Is writing about being a successful writer or is it about communicating a message?
Writers write to inform, guide, challenge, and create. For the purposes of this article, I will talk about one aspect of writing, the area of message, writing that is for the purpose of conveying a message. The non-fiction or fiction writer creates a message to sell an idea or to draw attention to a concept or societal problem. The message evolves over time. Soon it grows and gains a following. Most who have written a book that delivers a message, expect that their book will meet a need, grow a following, and address an area of concern with practical knowledge. Expertise in the field helps grow their “brand,” dispensing and detailing expert advice and knowledge they are able to offer their readership.

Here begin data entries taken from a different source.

{"formula": "RuAl5", "sg": "I4/mcm", "case": "Pt substituting for Ru, 1 in 8", "xc": "MVS", "density of states within about 0.4 eV of the Fermi level [states/eV per atom]": 0.359}
{"formula": "SiSn", "sg": "#69", "case": "(001) surface, d_slab = 21.9 Å, hydrogen termination", "xc": "r²SCAN+SOC", "remark": "doubtful: the gap is so narrow that the bands may be crossed or inverted", "calculated smallest direct gap [eV]": 0.041}
{"formula": "ScGe2TaO8", "sg": "#119", "case": "neutral interstitial H atom, cell size N_atoms = 24", "xc": "r2SCAN meta-GGA", "largest shift of a host atom [Å]": 0.665}
{"formula": "Ti8Al7Ge", "sg": "Fmmm", "case": "middle pair", "xc": "HISS", "density of states within about 0.4 eV of the Fermi level [states/eV per atom]": 0.474}
{"formula": "CuBiSF2", "sg": "Cmcm", "case": "(100) surface, 5.8 Å film", "xc": "HSE06 hybrid DFT", "mean distance to the nearest neighbour [Å]": 2.128, "distance between the film's outermost nuclei [Å]": 5.319, "shortest distance between two atoms [Å]": 2.029}
{"formula": "Ga2In4P5As", "sg": "#8", "case": "neutral vacancy on the P sublattice (site 5 of 5), 36 atoms per supercell, pure elements as reference", "xc": "r²SCAN+D3(BJ)", "remark": "doubtful: it includes the strain energy of another functional's geometry", "formation energy [eV]": 3.23}
{"formula": "Rb2AgAuH6 (rubidium silver gold hydride)", "sg": "#139", "case": "(100) surface, film thickness 5.8 Å", "xc": "HISS", "electron affinity [eV]": 1.45}
{"formula": "SrCaZn2Cl8 (strontium calcium zinc chloride)", "sg": "#82", "xc": "MS0", "volume [Å³/atom]": 24.7}
{"formula": "Sb2OS2", "sg": "Cmc21", "xc": "HISS+SOC", "calculated band gap [eV]": 1.23}
{"formula": "intermetallic V3CoNi2", "sg": "#123", "case": "(110) surface, film thickness 5.3 Å", "xc": "DFT (PBEsol)", "work function [eV]": 4.51}
{"formula": "intermetallic TiNb2Mo3", "sg": "#123", "case": "(110) surface, film thickness 4.5 Å", "xc": "BEEF-vdW", "work function [eV]": 4.62}
{"formula": "intermetallic MgHfZn2", "sg": "#225", "case": "(110) surface, film thickness 4.6 Å", "xc": "HSE06 hybrid DFT", "density of states within about 0.2 eV of the Fermi level [states/eV per atom]": 0.670}
{"formula": "intermetallic Mg3Y3Cu2Ga", "sg": "#157", "xc": "SOGGA", "density of states within about 0.4 eV of the Fermi level [states/eV per atom]": 0.732}
{"formula": "BiSbV2O8", "sg": "I-4", "xc": "DFT-LDA", "formation energy [eV/atom]": -2.25}
{"formula": "YPd2Al3", "sg": "P6/mmm", "case": "Cd substituting for Al, 1 in 18", "xc": "vdW-DF3-opt2", "density of states within about 0.4 eV of the Fermi level [states/eV per atom]": 0.438}
{"formula": "intermetallic TaPt2", "case": "slab cut parallel to the (001) plane, ~8 Å thick ({11-20} of the parent hexagonal lattice)", "xc": "r2SCAN meta-GGA", "work function [eV]": 4.19}
{"formula": "intermetallic CaYPt2", "sg": "#38", "case": "(010) surface, film thickness 9.6 Å", "xc": "r²SCAN+SOC", "remark": "doubtful: it includes the strain energy of another functional's geometry", "surface energy [J/m2]": 1.30}
{"formula": "magnesium bismuthide", "sg": "#167", "case": "(0001) surface, film thickness 17.2 Å", "xc": "DFT (PBEsol)", "surface energy [J/m2]": 0.40}
{"formula": "Cs2PoI6", "sg": "Fm-3m", "case": "Bi substituting for Po, 1 in 4", "xc": "HSE06 hybrid DFT", "calculated widest gap near the Fermi level [eV]": 1.799, "net spin moment of the cell [μB]": 1, "largest spin moment on one atom [μB]": 0.098}
{"formula": "HgZn3SeTe3", "sg": "Amm2", "case": "neutral Te vacancy (next to 1 Hg and 3 Zn), 32-atom cell, from the pure elements", "xc": "optPBE-vdW", "remark": "doubtful: it includes the strain energy of another functional's geometry", "formation energy [eV]": 0.79}
{"formula": "LaFI2", "sg": "#194", "case": "free-standing 2D crystal, 4-layer", "xc": "BLYP+D3(BJ)", "ionization potential [eV]": 6.06}
{"formula": "MnAl2Ge (manganese aluminum germanide)", "sg": "#63", "case": "(001) surface, film thickness 15.7 Å", "xc": "DFT-LDA", "remark": "doubtful: it includes the strain energy of another functional's geometry", "surface energy [J/m2]": 1.68}
{"formula": "LaPd5P (lanthanum palladium phosphide)", "sg": "#123", "case": "As dopant on a P site, substitution level 1/4", "xc": "HSE06 hybrid DFT", "density of states within about 0.4 eV of the Fermi level [states/eV per atom]": 0.306}
{"formula": "intermetallic V2Pd", "sg": "#227", "case": "neutral interstitial N atom, cell size N_atoms = 24", "xc": "HSE06 hybrid DFT", "density of states within about 0.4 eV of the Fermi level [states/eV per atom]": 0.612}
{"formula": "PtHf4Se6Te4", "sg": "#156", "case": "neutral vacancy on the Se sublattice (site 2 of 6), cell size N_atoms = 45", "xc": "r²SCAN+D3(BJ)", "density of states within about 0.4 eV of the Fermi level [states/eV per atom]": 0.271}
{"formula": "TaWSe2Te2", "sg": "P3m1", "case": "neutral Se-on-Te antisite (site 4 of 4), 36-atom cell, from the pure elements", "xc": "SCAN+rVV10", "remark": "doubtful: it includes the strain energy of another functional's geometry", "formation energy [eV]": -0.65}
{"formula": "Mo3TaSe4Te4", "sg": "#1", "case": "neutral vacancy on the Se sublattice (site 2 of 4), 24 atoms per supercell, pure elements as reference", "xc": "r²SCAN+rVV10", "formation energy [eV]": 2.94}
{"formula": "intermetallic TaW2Mo", "sg": "#99", "case": "(110) surface, film thickness 4.5 Å", "xc": "r²SCAN+D3(BJ)-ATM", "surface energy [J/m2]": 3.49}
{"formula": "ScTiCo2", "sg": "Fm-3m", "xc": "MACE-MPA-0 (machine-learned potential)", "lowest optical phonon at the zone centre (negative if imaginary) [cm⁻¹]": 174.9}
{"formula": "intermetallic Au5Ag6Cu", "sg": "#71", "case": "(001) surface, film thickness 12.0 Å", "xc": "HSE06 hybrid DFT", "calculated band gap [eV]": 0.00}
{"formula": "AlSrSiN3", "sg": "#4", "case": "C dopant on a N site (next to 1 Al and 2 Si), substitution level 1/24", "xc": "DFT (PBEsol)", "calculated widest gap near the Fermi level [eV]": 2.780, "calculated gap between filled and empty levels [eV]": 0.347}
{"formula": "Co5Cu2", "sg": "R-3m", "xc": "DFT (PBEsol)", "volume [Å³/atom]": 10.7}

However, writing is not only about becoming successful, creating a name for yourself, or building a following. I think not. Those things are part of the deal but not the most important element. I think, quite possibly, we have created a monster by the way we look at publishing these days. Established authors panic when their numbers aren’t up as if their worth as a writer is linked to positive rankings. This concerns me. I sense a desperation in some writer’s blogs as they implore their readers to participate in some activity to help them succeed in a measurable high-volume way. It is starting to become a turn-off. It brings to mind an apt analogy. It is somewhat like a pastor who measures success by the members in attendance, be they low—he’s done poorly, be they high—he’s done well, forgetting that the message is multiplied in the listener and cannot be statistically proven. Some writers may never see the impact of their writing, but future generations may find their nuggets of value, recognized in the truths written long before these author’s became known for their writings.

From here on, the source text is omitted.